For each line below, check for the word "applied", then state how many lines contain it, with no other output.

• • • • •

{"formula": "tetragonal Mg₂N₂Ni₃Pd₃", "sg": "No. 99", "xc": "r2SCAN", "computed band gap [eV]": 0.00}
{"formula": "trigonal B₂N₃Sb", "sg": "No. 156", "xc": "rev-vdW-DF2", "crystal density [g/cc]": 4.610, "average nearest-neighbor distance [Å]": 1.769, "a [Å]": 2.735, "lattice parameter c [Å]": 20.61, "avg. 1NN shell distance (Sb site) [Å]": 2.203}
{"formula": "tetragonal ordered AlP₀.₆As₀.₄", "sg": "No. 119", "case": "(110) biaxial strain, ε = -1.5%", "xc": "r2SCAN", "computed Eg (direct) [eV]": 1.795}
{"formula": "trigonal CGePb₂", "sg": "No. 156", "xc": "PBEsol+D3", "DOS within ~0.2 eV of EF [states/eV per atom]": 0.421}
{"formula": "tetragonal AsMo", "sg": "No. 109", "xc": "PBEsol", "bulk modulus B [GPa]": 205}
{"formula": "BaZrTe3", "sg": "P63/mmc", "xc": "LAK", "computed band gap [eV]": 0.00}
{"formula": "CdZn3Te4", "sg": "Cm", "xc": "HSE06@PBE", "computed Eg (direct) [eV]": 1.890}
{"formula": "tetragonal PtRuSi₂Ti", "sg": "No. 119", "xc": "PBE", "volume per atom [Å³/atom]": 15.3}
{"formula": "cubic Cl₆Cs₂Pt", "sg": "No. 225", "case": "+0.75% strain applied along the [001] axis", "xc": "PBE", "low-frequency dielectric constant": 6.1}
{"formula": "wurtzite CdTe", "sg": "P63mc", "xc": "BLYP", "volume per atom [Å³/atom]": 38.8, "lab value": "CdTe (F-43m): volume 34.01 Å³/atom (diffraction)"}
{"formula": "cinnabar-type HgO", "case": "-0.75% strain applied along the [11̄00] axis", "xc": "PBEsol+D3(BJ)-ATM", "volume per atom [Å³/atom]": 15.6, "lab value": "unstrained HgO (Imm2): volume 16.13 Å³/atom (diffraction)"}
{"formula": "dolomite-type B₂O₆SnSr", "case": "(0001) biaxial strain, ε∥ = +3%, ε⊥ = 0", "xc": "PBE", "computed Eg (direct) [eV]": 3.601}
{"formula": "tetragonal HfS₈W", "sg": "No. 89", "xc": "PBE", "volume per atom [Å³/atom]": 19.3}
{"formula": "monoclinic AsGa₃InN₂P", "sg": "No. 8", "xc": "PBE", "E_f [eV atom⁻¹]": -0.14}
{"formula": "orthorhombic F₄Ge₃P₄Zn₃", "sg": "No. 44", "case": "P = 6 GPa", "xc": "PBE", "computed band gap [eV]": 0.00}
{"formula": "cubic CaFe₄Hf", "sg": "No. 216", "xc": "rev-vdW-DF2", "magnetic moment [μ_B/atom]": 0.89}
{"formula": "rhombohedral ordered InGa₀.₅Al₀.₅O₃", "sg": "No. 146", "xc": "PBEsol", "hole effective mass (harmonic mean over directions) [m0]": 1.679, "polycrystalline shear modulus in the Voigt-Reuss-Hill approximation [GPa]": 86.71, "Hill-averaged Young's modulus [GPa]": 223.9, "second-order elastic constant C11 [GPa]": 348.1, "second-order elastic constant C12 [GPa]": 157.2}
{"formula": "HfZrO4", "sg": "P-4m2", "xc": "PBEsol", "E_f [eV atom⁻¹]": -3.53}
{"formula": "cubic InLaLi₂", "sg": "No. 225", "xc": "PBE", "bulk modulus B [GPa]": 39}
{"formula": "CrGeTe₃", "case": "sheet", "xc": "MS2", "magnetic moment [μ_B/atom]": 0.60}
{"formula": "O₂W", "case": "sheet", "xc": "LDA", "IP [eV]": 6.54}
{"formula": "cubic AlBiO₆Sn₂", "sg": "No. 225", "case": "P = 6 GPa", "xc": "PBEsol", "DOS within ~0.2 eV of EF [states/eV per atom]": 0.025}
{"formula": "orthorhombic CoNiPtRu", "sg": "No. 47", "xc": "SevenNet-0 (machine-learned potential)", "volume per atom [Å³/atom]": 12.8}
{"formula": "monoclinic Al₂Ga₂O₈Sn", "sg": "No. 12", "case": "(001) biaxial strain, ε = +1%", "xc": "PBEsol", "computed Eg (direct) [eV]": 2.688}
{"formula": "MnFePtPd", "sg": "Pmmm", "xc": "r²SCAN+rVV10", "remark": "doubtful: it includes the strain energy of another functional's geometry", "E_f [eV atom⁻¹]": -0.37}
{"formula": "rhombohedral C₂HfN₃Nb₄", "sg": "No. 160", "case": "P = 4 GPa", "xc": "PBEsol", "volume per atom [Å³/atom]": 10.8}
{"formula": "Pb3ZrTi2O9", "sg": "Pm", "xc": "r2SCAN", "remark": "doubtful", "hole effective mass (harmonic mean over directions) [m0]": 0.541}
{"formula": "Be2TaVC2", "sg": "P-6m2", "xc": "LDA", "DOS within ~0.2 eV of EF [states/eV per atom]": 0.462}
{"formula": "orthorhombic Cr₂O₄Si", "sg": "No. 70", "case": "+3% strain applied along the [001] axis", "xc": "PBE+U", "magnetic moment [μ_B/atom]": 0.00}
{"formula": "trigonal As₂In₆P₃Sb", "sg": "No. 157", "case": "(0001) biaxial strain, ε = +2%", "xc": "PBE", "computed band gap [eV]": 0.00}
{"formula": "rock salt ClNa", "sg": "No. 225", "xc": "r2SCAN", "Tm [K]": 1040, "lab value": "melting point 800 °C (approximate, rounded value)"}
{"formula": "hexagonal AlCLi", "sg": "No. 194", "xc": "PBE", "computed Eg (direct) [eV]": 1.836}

• • • • •

# Expected answer:
3